It always looks bad when the ruling party jails the opposition leader just a few months before the election. If only Khaleda Zia, the leader of the Bangladesh Nationalist Party (BNP), had decided to boycott this election like she did the last one, she’d probably still be a free woman. But she decided to run, and so was sentenced to jail time on various implausible corruption charges.

Her rival, Prime Minister Sheikh Hasina, could probably have won a fair election against the BNP, but even with Khaleda Zia in jail she took no chances and arranged a ‘landslide’ in which her Awami League and its allies won almost all the 300 seats in parliament. The BNP only got seven seats, which is also pretty implausible.

After a decade in power, the Awami League is getting arrogant and careless. In Chittagong, the country’s second city, a BBC reporter actually saw the pre-stuffed ballot boxes being delivered to a polling station. (Hint: when pre-stuffing ballot boxes, ensure that they are opaque, not see-through.)

Just another fake election, you might think, no better and no worse than the shambolic vote in the Democratic (or just Dreadful) Republic of Congo on the same day. The outcome in the DRC hasn’t been announced yet (half the voting machines were burned), but you may be sure that the government will win there too. So why should anybody care?

The DRC has the highest extreme poverty rate in the world, with six out of seven people living on less than $1.25 a day.
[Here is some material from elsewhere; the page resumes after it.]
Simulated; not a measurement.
{"formula": "CaIr2In3", "space_group": "Cmcm", "property": "optical response and colour of a metal", "method": {"name": "r²SCAN", "program": "dft", "known_error": "In our tests on 21 metals, its reflectance near 633 nm missed the measured one by 4 percentage points in the median, but by 19 to 28 in copper, TiN and AuAl₂, and in an earlier test by 38 in VN."}, "notes": ["The spectrum is that of independent particles, without local fields or spin–orbit coupling. The free electrons' damping isn't calculated, but taken as 0.1 eV. The transitions between bands are smeared by 0.1 eV, and their lifetimes, which would smooth peaks and dips, are left out.", "A reflectance is a flat surface's at normal incidence, and the colour is that of its mirror reflection in daylight. They and ε are means over polarisations. The film is free-standing and has that mean ε, and the sunlight is AM1.5G. The sphere is far smaller than the wavelength, and a value for a range is a mean over photon energy.", "The lowest plasmon is taken as the first energy at which ε₁ rises through zero with an ε₂ under 2, or under 5 if that zero is sharp. The strongest peak of energy loss can lie far higher. Over 8 eV ε₁ often grazes zero, so the plasmon can be many eV wide, and another zero could have counted. Its energy hasn't been tested against measurement."], "values": {"unscreened_plasma_energy_of_free_electrons_eV": 3.66, "least_unscreened_plasma_energy_over_polarisations_eV": 3.17, "polarisation_of_plasmon_and_onset": "along b", "lowest_plasmon_eV": 11.75, "interband_onset_eV": null, "reflectance_percent": {"450 nm": 40, "550 nm": 48, "633 nm": 51, "650 nm": 50}, "permittivity_at_633_nm": {"ε1": -0.4, "ε2": 14}, "interband_ε2": {"0.5 eV": 83, "0.75 eV": 42, "1 eV": 25, "1.25 eV": 17, "1.5 eV": 13, "2 eV": 14, "3 eV": 8.9, "5 eV": 8.8}, "plasmonic_quality_−ε1/ε2_at_633_nm": 0.03, "colour_CIELAB": {"L*": 75, "a*": 2, "b*": 9, "C*": 9}, "sunlight_absorbed_by_an_opaque_piece_percent": 44, "daylight_through_a_10_nm_film_percent": 37, "width_of_hyperbolic_range_eV": 0.0, "absorption_of_a_small_sphere_in_water_um2_per_um3": {"400 to 700 nm": 21, "700 to 1350 nm": 7.4}, "mean_interband_ε2_from_800_to_2500_nm": 32}, "structure": {"cell": {"a": 9.708, "b": 8.84, "c": 5.909}, "sites": [["Ca", "4c", 0, 0.0991, 0.25], ["Ir", "8e", 0.2691, 0, 0], ["In", "4c", 0, 0.466, 0.25], ["In", "8g", 0.1757, 0.7635, 0.25]], "relaxed_in": "r²SCAN", "starting_structure": "a calculated one from the Alexandria database"}, "ground_state": {"method": "r²SCAN", "program": "dft", "energy_above_hull_meV_per_atom": 51, "magnetic_order": "none"}, "notes_on_the_results": {"notes": ["The free electrons' plasma energy is 3.66 eV (3.6 along a, 4.1 along b and 3.2 along c). The plasmon is given for light polarised along b, where the crystal conducts best. That polarisation's ε₁ first rises through zero at 3.43 eV, but with an ε₂ of 6.5 that is too damped to count as a plasmon. The lowest zero that is sharp, or has little loss, is the plasmon at 11.75 eV.", "Up to 8 eV, the mean ε₂ of the transitions between bands has a local peak of 11 at 4.2 eV. For light polarised along b, the ε₂ of the transitions between bands is already over 1 at 0.3 eV, the lowest energy that is looked at, so no onset is given. A clear window, in which it stays under 1 just above the plasmon, is looked for only where the plasmon lies under 5 eV.", "At 633 nm, by axis, ε is 2.0 + 21i along a, −7.2 + 9.6i along b and 4.0 + 11i along c. Depending on the polarisation, it reflects 53% along a, 61% along b and 38% along c, a contrast of 23 points.", "The absorption of a small sphere of it in water has no strong, clear peak between 0.5 and 5 eV, but rises to 57 μm² per μm³ by 5 eV. The sphere's plasmon needs ε₁ near −3.5 and a small ε₂.", "From 1.54 eV to 3.42 eV, ε₁ is negative for one polarisation and positive for another, and that is the widest of several such stretches. But to count as hyperbolic it has to be larger in size than ε₂ in both, and no such range is 0.05 eV wide. Within that stretch it comes nearest at 2.30 eV, where ε is −5.1 + 14i along a, −3.5 + 7.9i along b and 3.5 + 8.0i along c."]}, "run_times": {"this_property": ["r²SCAN single point with independent-particle optics (12 atoms, 250 k-points, 188 bands, k·p interpolation between the k-points): 2.4 min on 4 vCPUs (AMD EPYC)."]}}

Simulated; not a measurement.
{"formula": "Eu2B5O9(OH)·H2O", "space_group": "P1", "property": "Mössbauer parameters", "of": {"nucleus": "151Eu"}, "method": {"name": "r²SCAN", "program": "dft", "known_error": "In our tests its isomer shifts missed 26 measured ones by 1.3 mm/s on average, of a range of 14."}, "notes": ["The parameters are for atoms at rest. Velocities are for the γ ray of 21.54 keV. The coupling is eQVzz, for the ground level's tabulated quadrupole moment Q of +903 mb (Stone, IAEA, INDC(NDS)-0833, 2021). A site's number counts its element's sites in the structure's order.", "The isomer shift is against EuF₃, from the density at the nucleus by a straight line that is fitted to the measured shifts of 26 sites. It spreads the shifts of Eu(II) about half as widely again as they are measured. For Eu(III) it has held only in oxides and a fluoride. Beside Cl and Br, r²SCAN left that ion partly divalent, and its shift 4 mm/s too low. We haven't compared this nucleus's calculated couplings with measured ones.", "Spin–orbit coupling is left out, which can move the gradients at and beside Eu. In our tests it moved some heavy elements' by next to nothing, and Bi's in Bi₂Se₃ by over half.", "The gradients are those of the magnetic state, whose order, uneven filling of the orbitals or slight distortion can give a site a gradient or an asymmetry that the structure's symmetry forbids.", "The line was fitted to shifts from −13.6 to +0.8 mm/s, so one outside that range may be further off.", "The remaining notes are on the crystal's structure and ground state.", "r²SCAN can make the volume of a compound of divalent Eu 5% too small.", "r²SCAN puts europium's filled 4f states too high, so the real gap may be much wider than r²SCAN's.", "r²SCAN can choose the wrong magnetic order, or give one to a crystal that really has none."], "caution": "The crystal's structure or ground state is in some doubt; see the notes after the results.", "values": {"sites": {"Eu1": {"isomer_shift_mm_per_s": -14.6, "quadrupole_coupling_mm_per_s": -9.95, "Vzz_1e21_V_per_m2": -7.92, "asymmetry": 0.28, "Vzz_axis": "at 44° to its shortest bond (to O)"}, "Eu2": {"isomer_shift_mm_per_s": -14.6, "quadrupole_coupling_mm_per_s": -12.78, "Vzz_1e21_V_per_m2": -10.2, "asymmetry": 0.5, "Vzz_axis": "at 24° to its shortest bond (to O)"}}, "mean_isomer_shift_mm_per_s": -14.6}, "structure": {"cell": {"a": 6.382, "b": 6.495, "c": 6.518, "alpha": 76.21, "beta": 60.87, "gamma": 61.37}, "sites": [["Eu", "1a", 0, 0, 0], ["Eu", "1a", 0.1779, 0.3902, 0.4174], ["H", "1a", 0.0551, 0.9184, 0.482], ["H", "1a", 0.3679, 0.8808, 0.5023], ["H", "1a", 0.7849, 0.9036, 0.5413], ["B", "1a", 0.3381, 0.3454, 0.9241], ["B", "1a", 0.5766, 0.4388, 0.5127], ["B", "1a", 0.5856, 0.5852, 0.8292], ["B", "1a", 0.5914, 0.9035, 0.9786], ["B", "1a", 0.8282, 0.4929, 0.0716], ["O", "1a", 0.0825, 0.3414, 0.0751], ["O", "1a", 0.1851, 0.996, 0.5615], ["O", "1a", 0.3483, 0.5463, 0.9753], ["O", "1a", 0.4113, 0.3394, 0.6737], ["O", "1a", 0.5031, 0.8384, 0.8621], ["O", "1a", 0.5341, 0.1324, 0.9942], ["O", "1a", 0.6295, 0.4256, 0.2851], ["O", "1a", 0.6716, 0.5498, 0.5765], ["O", "1a", 0.7572, 0.744, 0.0756], ["O", "1a", 0.8202, 0.4409, 0.87], ["O", "1a", 0.9676, 0.8568, 0.4243]], "relaxed_in": "r²SCAN", "starting_structure": "a guess, made by putting other elements into another crystal's structure, and relaxing or resizing it with learned potentials"}, "ground_state": {"method": "r²SCAN", "program": "dft", "energy_above_hull_meV_per_atom": 7, "magnetic_order": "ferromagnetic", "kind_of_order_is_decided_in_this_method": false}, "notes_on_the_results": {"notes": ["No hyperfine field is given, since in our tests at Eu and Gd its contact part was 3 to 8 times the whole measured field.", "The remaining notes are on the crystal's structure and ground state.", "Going by its formulas, the lowest mixture of competing phases holds more trivalent Eu than the crystal does. r²SCAN binds that ion too weakly, and so puts the crystal too low against that mixture.", "The magnetic order is undecided, since the lowest states are too close to rank with confidence.", "The gap depends on the order: in r²SCAN and on the same k-points, another state, with opposed spins and no net moment, has a gap that is 0.09 eV wider."]}, "run_times": {"this_property": ["r²SCAN single point with electric field gradients (21 atoms, 216 k-points, spin-polarised): 79 s on 16 vCPUs (Intel Xeon)."]}}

In six decades of independence, the country’s 88 million people have never seen a democratic transfer of power. They hold elections anyway – even China has ‘elections’ – but nobody expects them to change things. Bangladesh is a very different place.
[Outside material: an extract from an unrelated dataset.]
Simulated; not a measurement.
{"formula": "C2H5K2NO5S2", "space_group": "P2_1/c", "property": "refractive index and optical absorption", "method": {"name": "r²SCAN+rVV10 by independent particles, moved to HSE06's gap, without excitons, local fields, phonons or spin–orbit coupling", "program": "dft", "known_error": "In our tests on 54 crystals with direct gaps over 1.2 eV, it missed the refractive index measured below the gap by 3% on average, while Abbe numbers were about a quarter too high, and absorption near the edge was often only half the measured."}, "notes": ["Local fields, which are strong in a molecule or a molecular ion, would lower the index most along its bonds, and can halve the birefringence, though they hardly changed a carbonate's.", "The remaining notes are on the crystal's structure and ground state.", "The gap in r²SCAN+rVV10 is typically 20 to 30% too narrow, by our tests."], "caution": "The crystal's structure or ground state is in some doubt; see the notes after the results.", "structure": {"cell": {"a": 5.63, "b": 19.785, "c": 7.506, "beta": 95.86}, "sites": [["K", "4e", 0.0884, 0.0537, 0.2462], ["K", "4e", 0.1239, 0.2379, 0.4958], ["C", "4e", 0.235, 0.1062, 0.8446], ["C", "4e", 0.4961, 0.0864, 0.8746], ["O", "4e", 0.0865, 0.0641, 0.8931], ["O", "4e", 0.1839, 0.1622, 0.7736], ["O", "4e", 0.1832, 0.6712, 0.279], ["O", "4e", 0.381, 0.1711, 0.2118], ["O", "4e", 0.3755, 0.7117, 0.0239], ["N", "4e", 0.346, 0.6429, 0.666], ["H", "4e", 0.1716, 0.6252, 0.6537], ["H", "4e", 0.3606, 0.6828, 0.58], ["H", "4e", 0.3854, 0.6603, 0.7951], ["H", "4e", 0.4571, 0.5707, 0.487], ["H", "4e", 0.4751, 0.5445, 0.7154], ["S", "4e", 0.3838, 0.5682, 0.0713], ["S", "4e", 0.3907, 0.6627, 0.1749]], "relaxed_in": "r²SCAN+rVV10", "starting_structure": "a measured one from the Crystallography Open Database"}, "values": {"refractive_index_at_long_wavelengths": 1.66, "electronic_permittivity": 2.75, "refractive_index_at_589_nm": 1.68, "refractive_index_at_589_nm_by_polarisation": {"at 43° from c": 1.63, "at 37° from a": 1.65, "along b": 1.75}, "birefringence_at_long_wavelengths": 0.109, "birefringence_at_589_nm": 0.12, "abbe_number": 45, "onset_of_direct_absorption_at_1_per_μm_eV": 5.73, "onset_above_band_gap_eV": 0.14, "onset_of_direct_absorption_at_10_per_μm_eV": 5.9, "direct_absorption_at_589_nm_per_μm": 0, "efficiency_of_an_ideal_solar_cell_0.5_μm_thick_by_direct_absorption_percent": 0.0}, "ground_state": {"method": "r²SCAN+rVV10", "program": "dft", "energy_above_hull_meV_per_atom": 79, "magnetic_order": "none"}, "notes_on_the_results": {"notes": ["Every transition is moved up by 0.94 eV, which makes the least direct gap 5.64 eV, as in HSE06. The band gap in HSE06 is 5.59 eV, and without phonons nothing is absorbed between the two.", "The transition across r²SCAN+rVV10's least direct gap, at Γ, is forbidden or nearly so: its Kane energy 2|p|²/m is under 0.01 eV. The first transition at that point whose mean Kane energy is 1 eV or more lies 0.96 eV higher.", "The polarisations' onsets lie close together: their spread, from where one reaches 1 per μm to where all do, is 0.03 eV.", "Up to 13 eV, the mean ε₂, smoothed by 0.1 eV, has 6 peaks, of which the lowest in energy and the most prominent are 1.0 at 6.1 eV, 4.4 at 7.5 eV, 2.8 at 10.1 eV and 2.5 at 11.7 eV.", "The onsets share the error of HSE06's gap. In our tests on crystals other than halides to which it gave 4 to 6 eV, HSE06 missed 14 measured band gaps by 0.4 eV on average, nearly always too narrow, and 28 edges of absorption by as much, either way.", "The remaining notes are on the crystal's structure and ground state.", "Its volume ends 6% smaller than in the measured structure from which it began."]}, "run_times": {"this_property": ["HSE06 single point with band energies (68 atoms, 10 k-points, bands at 6 k-points): 43 s on 32 vCPUs (AMD EPYC).", "r²SCAN+rVV10 single point with independent-particle optics (68 atoms, 20 k-points, 342 bands, k·p interpolation between the k-points): 69 s on 16 vCPUs (AMD EPYC).", "r²SCAN+rVV10 single point with independent-particle optics (68 atoms, 20 k-points, 1 k-point for the optics, 120 empty bands): 41 s on 16 vCPUs (AMD EPYC).", "Together these used 52 vCPU-minutes."]}}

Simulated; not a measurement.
{"formula": "C10H10Cl3MnN2O", "space_group": "P-1", "property": "orbital make-up of the electronic states", "method": {"name": "r²SCAN+rVV10, with Löwdin's projections of the states", "program": "our DFT code", "known_error": "In our tests on 61 crystals, our DFT code and VASP agreed within 0.05 eV on a centre and 1 point on a share nine times in ten, but another choice of orbitals often changes a share by 10 to 60% of itself, and typically moves a centre by 0.1 eV, or by 0.3 for an early metal's d and 0.7 for a metal's p."}, "notes": ["Our DFT code projects the states on free atoms' orbitals, made orthogonal by Löwdin's method, and our own script averages over energy, so counts and shares are approximate.", "The remaining notes are on the crystal's structure and ground state.", "Without a U, the gap in r²SCAN+rVV10 of a compound with moments on an open d shell can be several times too narrow.", "r²SCAN+rVV10 can choose the wrong magnetic order, or give one to a crystal that really has none."], "structure": {"cell": {"a": 6.508, "b": 9.802, "c": 10.033, "alpha": 83.36, "beta": 72.58, "gamma": 79.26}, "sites": [["N", "2i", 0.2333, 0.3765, 0.1775], ["N", "2i", 0.2544, 0.2272, 0.408], ["H", "2i", 0.2105, 0.3797, 0.978], ["H", "2i", 0.2251, 0.6341, 0.9274], ["H", "2i", 0.2599, 0.034, 0.514], ["H", "2i", 0.2575, 0.7687, 0.1161], ["H", "2i", 0.2719, 0.6462, 0.3434], ["H", "2i", 0.271, 0.5302, 0.5304], ["H", "2i", 0.2945, 0.1185, 0.729], ["H", "2i", 0.2938, 0.3731, 0.7376], ["H", "2i", 0.3482, 0.9392, 0.9089], ["H", "2i", 0.3332, 0.8403, 0.7996], ["Mn", "2i", 0.2106, 0.1693, 0.2285], ["C", "2i", 0.2246, 0.4434, 0.055], ["C", "2i", 0.2329, 0.5841, 0.0284], ["C", "2i", 0.2518, 0.4473, 0.2802], ["C", "2i", 0.2513, 0.6583, 0.1328], ["C", "2i", 0.2598, 0.3645, 0.4097], ["C", "2i", 0.2671, 0.1424, 0.5204], ["C", "2i", 0.2609, 0.5893, 0.26], ["C", "2i", 0.2726, 0.4198, 0.5277], ["C", "2i", 0.2844, 0.1908, 0.6405], ["C", "2i", 0.285, 0.3314, 0.6444], ["O", "2i", 0.4237, 0.858, 0.8564], ["Cl", "2i", 0.1833, 0.1315, 0.0155], ["Cl", "2i", 0.1929, 0.7522, 0.6694], ["Cl", "2i", 0.2135, 0.9473, 0.3039]], "relaxed_in": "r²SCAN+rVV10", "starting_structure": "a measured one from the Crystallography Open Database"}, "values": {"filled_shells": null, "shares_of_the_band_edges_percent": null}, "ground_state": {"method": "r²SCAN+rVV10", "program": "our DFT code", "energy_above_hull_meV_per_atom": 205, "magnetic_order": "antiferromagnetic"}, "notes_on_the_results": {"notes": ["A run for this analysis departs from the ground state's: the energy differs by over 25 meV per atom, a moment differs by 1.59 μB and the gap between the same k-points is 0.53 eV in place of 1.10. So one of the two isn't converged, or they are in different states. For that reason its figures, which follow, don't count as the crystal's values. Filled states per atom, of the shells that this analysis covers, with their centre, and in brackets their mean energies around the 10% and the 90% mark: N 2p, 3.4 electrons at −5.99 eV (−10.20 to −3.21); H 1s, 0.6 electrons at −7.17 eV (−10.26 to −4.48); Mn 3d, 5.2 electrons at −2.78 eV (−4.94 to −0.22); C 2p, 2.6 electrons at −6.04 eV (−9.91 to −2.69); O 2p, 5.0 electrons at −6.05 eV (−9.38 to −3.14); Cl 3p, 5.5 electrons at −2.95 eV (−4.36 to −1.96). Energies are from the valence-band top, and states are counted down to −12 eV. A shell may have gaps between its marks, and a little weight in a distant band can pull either one far out.", "A run for this analysis departs from the ground state's: the energy differs by over 25 meV per atom, a moment differs by 1.59 μB and the gap between the same k-points is 0.53 eV in place of 1.10. So one of the two isn't converged, or they are in different states. For that reason its figures, which follow, don't count as the crystal's values. States within 0.3 eV of the valence-band top: 80% Mn 3d, 10% Cl 3p and 8% C 2p. The highest filled state itself is 80% Mn 3d, 10% Cl 3p and 7% C 2p. States within 0.3 eV of the conduction-band bottom: 67% Mn 3d, 18% Cl 3p, 5% O 2p, 3% N 2p, 1% C 2p, 1% H 1s and 5% in other orbitals. The lowest empty state itself is 67% Mn 3d, 18% Cl 3p, 5% O 2p, 3% N 2p, 1% C 2p, 1% H 1s and 5% in other orbitals. The analysis covers only N 2p, H 1s, Mn 3d, C 2p, O 2p and Cl 3p, so any other shell, such as the s of Mn, counts among the other orbitals, however large its part.", "The remaining notes are on the crystal's structure and ground state.", "Its volume ends 5% smaller than in the measured structure from which it began. The calculation leaves out thermal and zero-point expansion."]}, "run_times": {"this_property": ["Our DFT code, r²SCAN+rVV10 single point with density of states, 2 runs (108 atoms, 180-point k-mesh for the density of states, spin-polarised): 17 min (3×3×3 k-mesh) and 23 min (48 k-points) on 16 vCPUs (Intel Xeon)."]}}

When Bangladesh broke free from Pakistan 48 years ago after a bloody war, it was seen as an economic ‘basket case’, because its only natural resource was its people – and there were too many of them. There are even more of them now – 167 million –but the pessimists were wrong.
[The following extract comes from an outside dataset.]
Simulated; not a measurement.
{"formula": "SrZnSn(PO4)2", "space_group": "P-1", "property": "point defect", "of": {"defect": "La on Sr's site"}, "method": {"name": "DD-RSH-CAM supercell at one k-point, with the atoms held where r²SCAN left them after a search in PBEsol, and corrected for its size", "program": "VASP 6.6.1, with our DFT code for the band gap and the permittivities, and pydefect 0.10.1 for the correction", "known_error": "Seventeen donors' levels were 0.19 eV from measured ones on average, but the six deeper than 0.1 eV were 0.4 off and the worst 1.7."}, "notes": ["Charges from +1 to −1 were calculated, in a supercell of 52 atoms whose images lie 9.5 Å apart. There, at one mean-value k-point, away from Γ, VASP relaxed eleven defect structures with PBEsol, and then, with r²SCAN, the best at each charge that the defect held. A relaxation stops, often at its first step in the second functional, once it is predicted to gain under 4 meV more in the first or 8 meV in the second, and that gain is counted. One that runs out of steps may have up to 50 meV left. The size correction (after Kumagai and Oba) uses a static permittivity of 6.6 to 11.1 by axis.", "Only the nearest neighbours are listed, so longer bonds may be left out.", "The remaining notes are on the crystal's structure and ground state.", "The gap in r²SCAN is typically 20 to 30% too narrow, by our tests."], "caution": "Some of these results are doubtful; see the notes after them.", "values": {"host_band_gap_eV": 5.91, "stable_charges": [1, 0, -1], "transition_levels": [{"charges": "+1/0", "above_valence_band_eV": 4.53, "below_conduction_band_eV": 1.38}, {"charges": "0/-1", "above_valence_band_eV": 4.54, "below_conduction_band_eV": 1.38}]}, "structure": {"cell": {"a": 5.343, "b": 8.291, "c": 9.474, "alpha": 109.89, "beta": 106.34, "gamma": 93.36}, "sites": [["Sr", "2i", 0.1144, 0.2622, 0.5089], ["Zn", "2i", 0.399, 0.6959, 0.8895], ["Sn", "2i", 0.0083, 0.8383, 0.1144], ["P", "2i", 0.1807, 0.5184, 0.245], ["P", "2i", 0.4513, 0.9776, 0.7365], ["O", "2i", 0.0516, 0.6052, 0.9014], ["O", "2i", 0.1328, 0.7083, 0.2697], ["O", "2i", 0.1704, 0.4918, 0.3937], ["O", "2i", 0.2441, 0.0419, 0.6331], ["O", "2i", 0.3048, 0.8215, 0.7501], ["O", "2i", 0.3061, 0.0676, 0.3169], ["O", "2i", 0.4473, 0.4982, 0.2125], ["O", "2i", 0.4055, 0.8735, 0.0958]], "relaxed_in": "r²SCAN", "starting_structure": "a calculated one from the Alexandria database"}, "ground_state": {"method": "r²SCAN", "program": "our DFT code", "energy_above_hull_meV_per_atom": 38, "magnetic_order": "none"}, "notes_on_the_results": {"notes": ["VASP then ran DD-RSH-CAM on four of the defect's structures and on the perfect cell, with the atoms held. Those are the states that were stable in r²SCAN or might become so, with any other spin that lay lowest in PBEsol but that neither of the two could hold, and the hybrid hasn't tested any other charge. The valence-band top is the perfect cell's highest level, moved by r²SCAN's step from its k-point to the true top, and the gap of 5.9 eV is DD-RSH-CAM's by our DFT code. These values leave out spin–orbit coupling, which hardly changes the ground state's gap. DD-RSH-CAM's share of exact exchange falls from 100% at short range to 32% at long range, which is the inverse of the crystal's electronic permittivity, and is half way between at 0.4 Å.", "As the Fermi level rises through the gap, the defect's charge goes from +1 to 0, then −1. (+1/0) lies 4.53 eV above the valence-band top and 1.38 eV below the conduction-band bottom. (0/−1) lies 4.54 eV above the valence-band top and 1.38 eV below the conduction-band bottom.", "Counting from the valence-band top, the study from r²SCAN's energies, in HSE06's gap of 4.5 eV, has (+1/0) at 2.81 eV; (0/−1) unsettled at 3.89 eV. That puts (+1/0) 1.71 eV below HSE06's conduction-band bottom. That study's energy at a charge of 0 isn't plain r²SCAN's, whose self-interaction tends to spread a carrier. The trapped electron's energy is taken from its orbital, as calculated in the same structure without that carrier.", "At a charge of +1, it has 8 O at 2.43 to 2.96 Å, where Sr had 8 O at 2.49 to 2.97 Å. At a charge of 0, with one unpaired electron and 70% of the atoms' spin on one Sn and one Zn, it has 8 O at 2.31 to 3.02 Å, where Sr had 8 O at 2.49 to 2.97 Å. At a charge of −1, it has 8 O at 2.29 to 2.90 Å, where Sr had 8 O at 2.49 to 2.97 Å.", "With self-interaction taken out, the study in r²SCAN traps an electron 1.71 eV from the conduction-band bottom, at a charge of 0. Methods can differ by half an eV or more on such a carrier, even on one structure.", "At a charge of −1 at least one starting structure didn't settle, or rearranged the whole cell, and is left out. Where La has a partly filled d or f shell, its levels are less sure, since its structures and spins come from semilocal functionals, and a hybrid too can misplace such a shell.", "The charge 0 is stable by only 0.01 eV, which is within this method's error, so it may not be stable at all. In the study in r²SCAN, the last electron at a charge of −1 is bound hardly more deeply, if at all, than one that traps itself in the perfect crystal, which gains 1.11 eV with its self-interaction avoided. So it may belong or pass to the host, and that charge may not be stable. In our tests on nine oxides of Zn, Cd or main-group metals, DD-RSH-CAM's gap was always wider than the measured one, by 0.7 eV on average. So this gap may be too wide, and levels may lie nearer one edge or both than is given."]}, "run_times": {"this_property": ["Our DFT code, r²SCAN DFPT permittivity and Born charges with their ground state (26 atoms, 36 k-points, further k-points of its own for the field's response): 55 s on 16 vCPUs (Intel Xeon).", "Our DFT code, RPA@r²SCAN dielectric matrix at one q-point with its ground state (26 atoms, 2 k-points, 1,556 empty bands, 150 eV screening cutoff): 90 s on 16 vCPUs (Intel Xeon).", "Our DFT code, DD-RSH-CAM single point (26 atoms, 16 k-points): 3.4 min on 16 vCPUs (Intel Xeon).", "Our DFT code, DD-RSH-CAM's screened stand-in single point with band energies (26 atoms, 16 k-points, bands at 2 k-points): 3.2 min on 16 vCPUs (Intel Xeon).", "Our DFT code, r²SCAN single point (26 atoms, 36 k-points): 8 s on 16 vCPUs (Intel Xeon).", "Our DFT code, HSE06 single point with band energies (26 atoms, 16 k-points, bands at 2 k-points): 76 s on 16 vCPUs (AMD EPYC).", "Our DFT code, r²SCAN single point with band energies (26 atoms, 54 k-points, bands at 4 k-points): 6 s on 16 vCPUs (AMD EPYC).", "Our DFT code, r²SCAN DFPT Γ-point phonons, permittivity and Born charges with their ground state (26 atoms, 36 k-points, further k-points of its own for the field's response): 1.9 min on 16 vCPUs (Intel Xeon).", "pydefect, finite-size charge corrections, 20 runs: 1 to 4 s each on 4 vCPUs, summing to 49 s.", "Its runs, timed or not, include those on the perfect crystal, and the semilocal search for the defect's structures."]}}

Bangladesh works. It is still a very poor and very corrupt country, but its economy has been growing at an average of 6.5% for the past ten years and is now at almost 8%, second highest in the world. Unemployment is low, inflation is low and steady, and it has its population growth under control.

The region now called Pakistan and the region now called Bangladesh had exactly the same population when they were part of the same country. Today’s Bangladesh has 167 million, while the Pakistan of today has 202 million. Bangladesh’s population will stop growing at about 200 million in 2050; Pakistan will have 300 million people in 2050 and still be growing fast.

Even more impressive is Bangladesh’s literacy rate, up from 47% to 73% in the past ten years. And who has been the prime minister for the past ten years? Sheikh Hasina, that’s who.

She may have locked up her rival, arrested hundreds of BNP party workers and brought charges against tens of thousands of BNP party members. She may have rigged the election. But the country is doing fine. It just has this endless civil war going on between its two main political leaders, both now in their 70s: Sheikh Hasina and Khaleda Zia.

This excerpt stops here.